▸ Assignment: In the listing below, print exactly the lines between the line holding "mode 340 cm-1" and the line holding "mode 291 cm-1", inclusive, and no more.
>>
Computed values

* Ti2BiSb3 [Fmm2], +0.5% biaxial strain in the (001) plane: r2SCAN meta-GGA longest Bi bond length in the first coordination shell 2.985 Å, out-of-plane strain normal to (001) -0.307 %
* Zr<sub>2</sub>Ti<sub>2</sub>Ru<sub>3</sub>N<sub>7</sub> [R3m]: r2SCAN meta-GGA cell parameter a 3.187 Å, cell length c 49.42 Å, crystal density 7.785 g/cm3, average nearest-neighbor distance ⟨d<sub>NN</sub>⟩ 2.126 Å, minimum first-shell distance around Ti 2.033 Å, longest Ti bond length in the first coordination shell 2.293 Å
* CrZnO<sub>2</sub> [R-3m]: PBEsol+DMFT maximum long-time d-shell magnetic moment in the paramagnetic phase 2.887 Bohr magnetons, max. d-shell μ<sub>inst</sub> 3.043 Bohr magnetons
* W<sub>3</sub>Ti<sub>2</sub>Si<sub>2</sub>C<sub>7</sub> [R3m], ε_[0001] = +2%, uniaxial: DFT (PBEsol) N(E) within ~0.4 eV of E<sub>F</sub> 0.410 states/eV per atom, E<sub>strained</sub> − E<sub>unstrained</sub> 4.064 meV atom⁻¹, uniaxial tensile stress (negative in compression) 5.217 GPa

DFT results

LuNi$_{2}$Si$_{2}$ (I4/mmm) by r2SCAN meta-GGA (remark: without LO-TO splitting) -> top zone-centre optical mode 427 cm-1
As$_{6}$In$_{7}$P (R3m) by GFN1-xTB (tight binding) (remark: without LO-TO splitting) -> top zone-centre optical mode 337 cm-1
As$_{3}$GaIn$_{4}$Sb$_{2}$ (R3m) by N12 (remark: without LO-TO splitting) -> top zone-centre optical mode 218 cm-1
AlBeGaTe$_{4}$ (I-4) by PBEsol+D3(BJ)-ATM+SOC (remark: without LO-TO splitting) -> top zone-centre optical mode 484 cm-1
CuPt-ordered AsGa$_{2}$P by DFT (PBEsol) (remark: without LO-TO splitting) -> top zone-centre optical mode 350 cm-1
SrNaN (I4mm) by WC (remark: without LO-TO splitting) -> top zone-centre optical mode 349 cm-1
RbAgTiF6 (P312) by DFT (PBEsol) (remark: without LO-TO splitting) -> top zone-centre optical mode 575 cm-1
S$_{5}$SeTi$_{2}$Zr (Cm), lattice parameters set to ZrSn$_{2}$S$_{5}$Se values by r2SCAN+rVV10 (remark: without LO-TO splitting) -> top zone-centre optical mode 340 cm-1
B$_{2}$Ga$_{2}$InN$_{5}$ (R3m), at 1.5 GPa by SevenNet-0 (machine-learned potential) (remark: without LO-TO splitting) -> top zone-centre optical mode 1158 cm-1
CsO$_{6}$Rb (Cmmm) by DFT (PBEsol) (remark: without LO-TO splitting) -> top zone-centre optical mode 1340 cm-1
Bi$_{2}$S$_{3}$ (R-3c), under uniaxial strain of -0.8% in the [0001] direction by SevenNet-0 (machine-learned potential) (remark: without LO-TO splitting) -> top zone-centre optical mode 291 cm-1
CdSSe$_{3}$Sn$_{3}$ (R3m) by SevenNet-l3i5 (machine-learned potential) (remark: without LO-TO splitting) -> top zone-centre optical mode 186 cm-1
CuW$_{2}$ (P-3m1) by DFT-LDA (remark: without LO-TO splitting) -> top zone-centre optical mode 199 cm-1
AgCoTe$_{4}$ (P2/m), at 0.5 GPa by r2SCAN meta-GGA (remark: without LO-TO splitting) -> top zone-centre optical mode 239 cm-1
CoIrNbRu (Pmmm) by optB88-vdW (remark: without LO-TO splitting) -> top zone-centre optical mode 203 cm-1
BaRh$_{2}$Sn (R-3m), under uniaxial strain of +0.75% in the [0001] direction by r2SCAN meta-GGA (remark: without LO-TO splitting) -> top zone-centre optical mode 211 cm-1
Cl$_{6}$GeNa$_{2}$Sn (R3) by HISS (remark: without LO-TO splitting) -> top zone-centre optical mode 309 cm-1
scheelite-type O$_{4}$ScV by DFT (PBEsol) (remark: without LO-TO splitting) -> top zone-centre optical mode 822 cm-1 [experiment: highest zone-centre phonon 826.1 cm⁻¹ (powder, Raman)]
Bi4Sb2Se3 (P-3m1) by PET-MAD-S 1.6+D3(BJ) (machine-learned potential) (remark: without LO-TO splitting) -> top zone-centre optical mode 161 cm-1
RaGa2H6 (R3m) by PET-MAD-S 1.6+D3(BJ) (machine-learned potential) (remark: without LO-TO splitting) -> top zone-centre optical mode 1870 cm-1
AgCl$_{6}$Na$_{2}$Y (R3) by PET-OMAD-S (machine-learned potential) (remark: without LO-TO splitting) -> top zone-centre optical mode 268 cm-1
BeMg$_{4}$Se$_{2}$Te$_{3}$ (Imm2) by MACE-MPA-0 (machine-learned potential) (remark: without LO-TO splitting) -> top zone-centre optical mode 468 cm-1
AgAlCoNi (Pmm2) by EAM (force field) (remark: without LO-TO splitting) -> top zone-centre optical mode 317 cm-1
AlV$_{2}$ (Cmcm) by r2SCAN meta-GGA (remark: without LO-TO splitting) -> top zone-centre optical mode 392 cm-1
<<
▸ Exercise answer:
S$_{5}$SeTi$_{2}$Zr (Cm), lattice parameters set to ZrSn$_{2}$S$_{5}$Se values by r2SCAN+rVV10 (remark: without LO-TO splitting) -> top zone-centre optical mode 340 cm-1
B$_{2}$Ga$_{2}$InN$_{5}$ (R3m), at 1.5 GPa by SevenNet-0 (machine-learned potential) (remark: without LO-TO splitting) -> top zone-centre optical mode 1158 cm-1
CsO$_{6}$Rb (Cmmm) by DFT (PBEsol) (remark: without LO-TO splitting) -> top zone-centre optical mode 1340 cm-1
Bi$_{2}$S$_{3}$ (R-3c), under uniaxial strain of -0.8% in the [0001] direction by SevenNet-0 (machine-learned potential) (remark: without LO-TO splitting) -> top zone-centre optical mode 291 cm-1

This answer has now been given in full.